Your objective =
Using the forum thread on isolating reaction products by solvent extraction, explain in one or two sentences why the opening poster needs balanced equations for the two fractions.

Document extract =
- - - - - - -
November 15, 2024, 03:48:28 AM
Forum Rules: Read This Before Posting


Topic: Isolation of Reaction Products by Extraction With a Solvent  (Read 8696 times)

0 Members and 2 Guests are viewing this topic.

Offline Seons R

  • Regular Member
  • ***
  • Posts: 12
  • Mole Snacks: +0/-0
Isolation of Reaction Products by Extraction With a Solvent
« on: November 08, 2013, 04:40:39 PM »
I was given an "unknown mixture" in a recent organic lab and asked to separate it into its aqueous and neutral fractions. I used 50ml Dichloromethane as a solvent with 10ml of NaOH being added to the sep funnel every time I extracted. At the end of the lab I was told that my Aqueous Fraction was Benzoic Acid and my Neutral Fraction was Acetanilide. I know I must get the % yield, but in order to do that I must first get balanced equations for both of these fractions...I was just wondering if it was the NaOH or the Dichloromethane I react each compound with? And what should the products be like? I know it is an Acid/Base extraction...but does that mean the balanced equations should be both acid/base and their associated products? I am fairly confused as I have only just finished stereochemistry and have not moved onto these topics yet! :( please assist!

Offline Archer

  • Chemist
  • Sr. Member
  • *
  • Posts: 1001
  • Mole Snacks: +85/-20
  • Gender: Male
Re: Isolation of Reaction Products by Extraction With a Solvent
« Reply #1 on: November 08, 2013, 04:55:32 PM »
Have you provided us with the complete procedure that you followed?

Did you simply add dichloromethane and NaOH to your mixture or were there any more steps?
- - - - - - -
Data =

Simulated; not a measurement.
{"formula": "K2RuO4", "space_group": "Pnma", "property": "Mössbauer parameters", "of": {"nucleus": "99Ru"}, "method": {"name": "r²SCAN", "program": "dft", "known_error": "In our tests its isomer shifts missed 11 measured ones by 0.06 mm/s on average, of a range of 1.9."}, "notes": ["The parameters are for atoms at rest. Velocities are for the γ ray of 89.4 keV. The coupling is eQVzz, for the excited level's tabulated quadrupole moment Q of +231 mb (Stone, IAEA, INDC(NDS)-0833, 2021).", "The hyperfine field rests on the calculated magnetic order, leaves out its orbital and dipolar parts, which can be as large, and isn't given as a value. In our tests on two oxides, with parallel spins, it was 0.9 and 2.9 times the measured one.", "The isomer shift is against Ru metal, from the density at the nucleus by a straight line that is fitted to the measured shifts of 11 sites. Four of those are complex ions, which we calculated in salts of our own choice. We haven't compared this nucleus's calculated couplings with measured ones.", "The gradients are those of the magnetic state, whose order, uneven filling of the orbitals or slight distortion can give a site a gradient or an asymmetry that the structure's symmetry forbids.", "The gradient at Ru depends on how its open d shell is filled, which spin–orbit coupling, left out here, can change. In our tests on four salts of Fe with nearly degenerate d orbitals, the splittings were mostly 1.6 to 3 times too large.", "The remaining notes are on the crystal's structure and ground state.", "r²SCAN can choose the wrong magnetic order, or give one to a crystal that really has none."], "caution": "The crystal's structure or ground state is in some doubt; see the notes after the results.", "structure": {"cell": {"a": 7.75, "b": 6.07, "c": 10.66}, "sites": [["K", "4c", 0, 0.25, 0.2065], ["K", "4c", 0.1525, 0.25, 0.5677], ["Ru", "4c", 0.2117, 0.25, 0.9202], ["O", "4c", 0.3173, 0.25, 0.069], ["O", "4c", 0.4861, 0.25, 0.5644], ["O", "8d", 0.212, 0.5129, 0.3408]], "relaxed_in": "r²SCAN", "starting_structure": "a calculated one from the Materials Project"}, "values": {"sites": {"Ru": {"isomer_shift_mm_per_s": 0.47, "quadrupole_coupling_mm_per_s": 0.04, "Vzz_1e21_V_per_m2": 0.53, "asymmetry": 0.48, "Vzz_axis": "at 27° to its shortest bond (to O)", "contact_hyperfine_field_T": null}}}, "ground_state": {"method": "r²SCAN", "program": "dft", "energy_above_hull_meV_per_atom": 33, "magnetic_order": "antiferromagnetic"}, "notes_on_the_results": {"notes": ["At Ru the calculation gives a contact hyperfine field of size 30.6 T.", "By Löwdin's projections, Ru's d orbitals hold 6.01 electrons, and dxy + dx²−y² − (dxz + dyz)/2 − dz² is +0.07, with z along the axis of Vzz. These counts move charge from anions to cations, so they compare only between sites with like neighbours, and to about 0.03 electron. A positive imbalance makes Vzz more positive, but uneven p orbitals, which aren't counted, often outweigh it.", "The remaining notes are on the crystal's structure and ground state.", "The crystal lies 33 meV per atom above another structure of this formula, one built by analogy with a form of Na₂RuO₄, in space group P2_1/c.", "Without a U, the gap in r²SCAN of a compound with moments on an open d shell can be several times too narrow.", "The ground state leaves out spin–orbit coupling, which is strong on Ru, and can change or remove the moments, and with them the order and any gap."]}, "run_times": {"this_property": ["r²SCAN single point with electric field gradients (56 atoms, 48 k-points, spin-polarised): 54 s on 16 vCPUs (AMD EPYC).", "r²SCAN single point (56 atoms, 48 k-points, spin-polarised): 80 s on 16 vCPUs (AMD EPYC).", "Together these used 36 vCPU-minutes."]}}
- - - - - - -
Final answer =
The poster has to get the % yield and states that, in order to do that, balanced equations for both the aqueous fraction (benzoic acid) and the neutral fraction (acetanilide) must be obtained first.